Robert Altman has never been
accused of artistic cowardice. The director (and often the writer) of such
films as MASH, McCabe and Mrs. Miller, Nashville, and Gosford Park, liked nothing more
than gathering stars of all persuasions into stories that require ensemble
acting. Perhaps his most remarkable achievement along these lines was taking
the body of cryptic short stories by American master Raymond Carver and organizing
nine of them (along with a narrative poem) into a complex, multi-faceted
narrative. The film, called Short Cuts, made its debut in 1993, five
years after Carver’s death.
I didn’t know much about
Raymond Carver until I tackled the major biography published in 2009 by a
colleague I met through BIO, the Biographers International Organization. The very
talented Carol Sklenicka (whose upcoming biography of writer Alice Adams comes out December 5) spent more than a decade talking to everyone in
Carver’s orbit. In her Raymond Carver: A Writer’s Life, I learned a
great deal about a guy from a blue-collar family in the Pacific Northwest who
put his writing ahead of just about everything else. His characters are
hard-scrabble folk, some of whom (like Carver himself) are all too fond of
booze. They can be crass and crude, especially to those who love them, but
they’re also subject to moments of surprising tenderness. The stories are
realistic in the telling: there’s little in the way of heroics, and no literary
fluff involved. Fans of the Oscar-winning Birdman may remember that
Michael Keaton’s character, eager to shrug off his superhero persona, is
desperate to stage a kitchen-sink Broadway production of Carver’s “What We Talk
About When We Talk About Love.”
In the course of a
thirty-year writing career, Carver made several stabs at screenwriting.. Over time,
some of his own stories were turned into short films by others, but Robert
Altman was far more ambitious in his approach. Moving the Carver stories to
gritty Southern California neighborhoods, he carefully interwove them, so that
the driver of the car that hits the little boy in “A Small Good Thing” is the
waitress with the jealous spouse in “They’re Not Your Husband.” And the men who
ogle that waitress in that story’s diner are headed for the fishing trip that’s
central to “So Much Water So Close to Home.”

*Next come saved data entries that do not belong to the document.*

DFT results

When HfSiSe (P4/nmm) is calculated with r2SCAN+rVV10, the formation energy is -1.1 eV/atom.
When NiRhP (nickel rhodium phosphide) (P4/nmm) is calculated with r²SCAN, the computed band gap is 0.0 eV.
We ran r2SCAN+rVV10 on Ba3Lu4O9 (R32) and found that its formation energy is -3.5 eV/atom.
When Nb9VO25 (I-4) is calculated with r2SCAN+rVV10, the formation energy is -2.9 eV/atom.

compound  space group  case  theory  remark  mean outward shift of the defect site's first shell of neighbours [Å]  largest shift of a host atom [Å]
RhCo2Al3  P4/mmm  neutral Rh monovacancy (V_{Rh}), 24-atom supercell  DFT (PBEsol)  -  -0.048  0.049
Y2IrRh  P4/mmm  neutral Ir monovacancy (V_{Ir}), 32-atom supercell  r2SCAN meta-GGA  -  0.000  0.011
Mo4S2Se5Te  Pm  neutral Te-on-Mo antisite (next to 2 S, 3 Se and 1 Te), 24-atom cell  r²SCAN+D3(BJ)  -  0.220  0.362
CoCu4Al2  I4mm  neutral Cu monovacancy (V_{Cu}) (next to 4 Al, 4 Co and 4 Cu), 35-atom supercell  r2SCAN meta-GGA  doubtful: the cells may be in different spin or electronic states, so their differences needn't come from the stated change  -0.032  0.090
MgCd3ZnTe5  Cm  neutral Zn on the Te site (Zn_{Te}) (next to 3 Cd and 1 Zn), 30-atom supercell  r2SCAN meta-GGA  -  -0.140  0.379
Pt5GaP  P4/mmm  neutral Ga monovacancy (V_{Ga}), 28-atom supercell  r2SCAN meta-GGA  -  -0.015  0.029
VRh7  Fm-3m  neutral Rh on the vanadium site (Rh_{V}), 32-atom supercell  r2SCAN meta-GGA  -  0.031  0.031
WMoGe2Si2  P4/mmm  neutral Si on the Mo site (Si_{Mo}), 24-atom supercell  r2SCAN meta-GGA  -  0.039  0.042
Fe4Co3  I4/mmm  neutral Co monovacancy (V_{Co}) (site 1 of 2), 35-atom supercell  DFT (PBEsol)  -  -0.089  0.089
TiTaRu6  P4/mmm  neutral Ta monovacancy (V_{Ta}), 32-atom supercell  r2SCAN meta-GGA  -  -0.090  0.112
CaMnF6  R-3  neutral Mn on the Ca site (Mn_{Ca}), 32-atom supercell  DFT (PBEsol)  -  -0.291  0.506
Ti3N  R-3c  neutral Ti monovacancy (V_{Ti}), 32-atom supercell  r2SCAN meta-GGA  -  -0.005  0.125
Ca5Cu2Cd  I4/mcm  neutral Cd monovacancy (V_{Cd}), 32-atom supercell  r2SCAN meta-GGA  -  0.027  0.140
Zr4C2SiSn  P-6m2  neutral Si on the C site (Si_{C}), 32-atom supercell  r2SCAN meta-GGA  -  0.156  0.167
NbW3Si8  P4/mmm  neutral Si monovacancy (V_{Si}) (site 4 of 4), 48-atom supercell  r2SCAN meta-GGA  -  -0.004  0.059
MgTaIr2  P4/mmm  neutral Ir monovacancy (V_{Ir}), 32-atom supercell  r2SCAN meta-GGA  -  -0.032  0.115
Task: estimate the VASP (PBEsol with hybrid band edges) result for 10^19.88 cm⁻³ Ga-doped germanium grown at a temperature of 700 °C.
Answer: log10 of the free hole concentration p in cm⁻³ 19.88, acceptor transition level relative to the VBM 0.00817 eV, log10 concentration at the solubility limit (at./cm³) 20.49 and dopant chemical potential relative to saturation -0.356 eV

Task: estimate the DFT-r2SCAN result for Na3ZnGaO4 (space group Pc).
Answer: atomic volume 14.0 Å^3/atom

Q: What does r²SCAN+rVV10 give for the (100) surface of LaScSe3 (space group Pnma)?
A: The E_surf is 0.80 J/m2.

Q: What does HSE06 with charge correction give for a layer of Ga₁₈In₁₈N₃₆ 10 nm thick containing strontium impurities?
A: The trap energy E_T − E_V is 0.8215 eV.

Task: estimate the DFT-r2SCAN result for LiCo(CO₃)₂ (space group R3̄, no. 148).
Answer: surface area fraction of the dominant form on the equilibrium crystal shape 44 %, flatness of the Wulff construction 1.87, elongation of the equilibrium morphology 1 and formation energy at a particle size of 5 nm -1.514 eV/atom

Task: estimate the DFT-r2SCAN result for CsCl-type MgAu.
Answer: calculated bandgap energy 0.00 eV

Q: What does DFT-PBE give for Cu3Au-type ScPt₃(111)?
A: The E_surf is 1.77 J/m2.

Task: estimate the DFT-r2SCAN result for CaAl₂Si₂(011̄1) (space group P3̄m1, no. 164).
Answer: E_surf 0.69 J/m2

Task: estimate the r²SCAN+rVV10 result for La3AsS3 (space group Pnma).
Answer: formation energy from the elements -2.25 eV/atom

Q: What does r²SCAN+rVV10 give for KCl₃ (space group P3̄c1, no. 165)?
A: The formation energy from the elements is -1.26 eV/atom.

Task: estimate the DFT-HSE06 result for K₅NO₄(NO₃)₂ (space group Imm2, no. 44).
Answer: calculated bandgap energy 3.34 eV

Task: estimate the r²SCAN-D4 result for GeH3(CN).
Answer: volume per mole 48.7 cm³/mol and density (calc.) 2.09 g/cm3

Leave it to Altman to come up
with an amazingly potent cast, one that includes Lily Tomlin as that waitress
and Tom Waits as her hubby, Others in on the action include Julianne Moore,
Buck Henry, Matthew Modine, and Frances McDormand,. To put a SoCal spin on the
stories, Peter Gallagher plays a medfly-spraying helicopter pilot named Stormy
Weathers, while Robert Downey Jr. is a make-up artist with a kinky streak. The
meshing of so many stories mostly works, but I have my gripes. One story wholly
invented by Altman, involving a classical cellist with severe mental issues,
seems too baroque and show-offy for Carver’s world. And though the meshing of
plot lines leads to some hilarious moments, it also works against the richest
of the Carver stories. The climax of “So Much Water,” involving a woman’s
ambiguous grief over the death of someone she doesn’t know, doesn’t seem nearly
as strong on film as it does on the page. And though the gut-wrenching loss
within “A Small Good Thing” (in which Andie MacDowell and Bruce Davison keep a
bedside vigil for their young son) may be enhanced by the sudden appearance of
Jack Lemmon as Davison’s oblivious father, the story’s heart-tugging coda lacks
force. Still, if Short Cuts leads viewers to Carver, who can complain?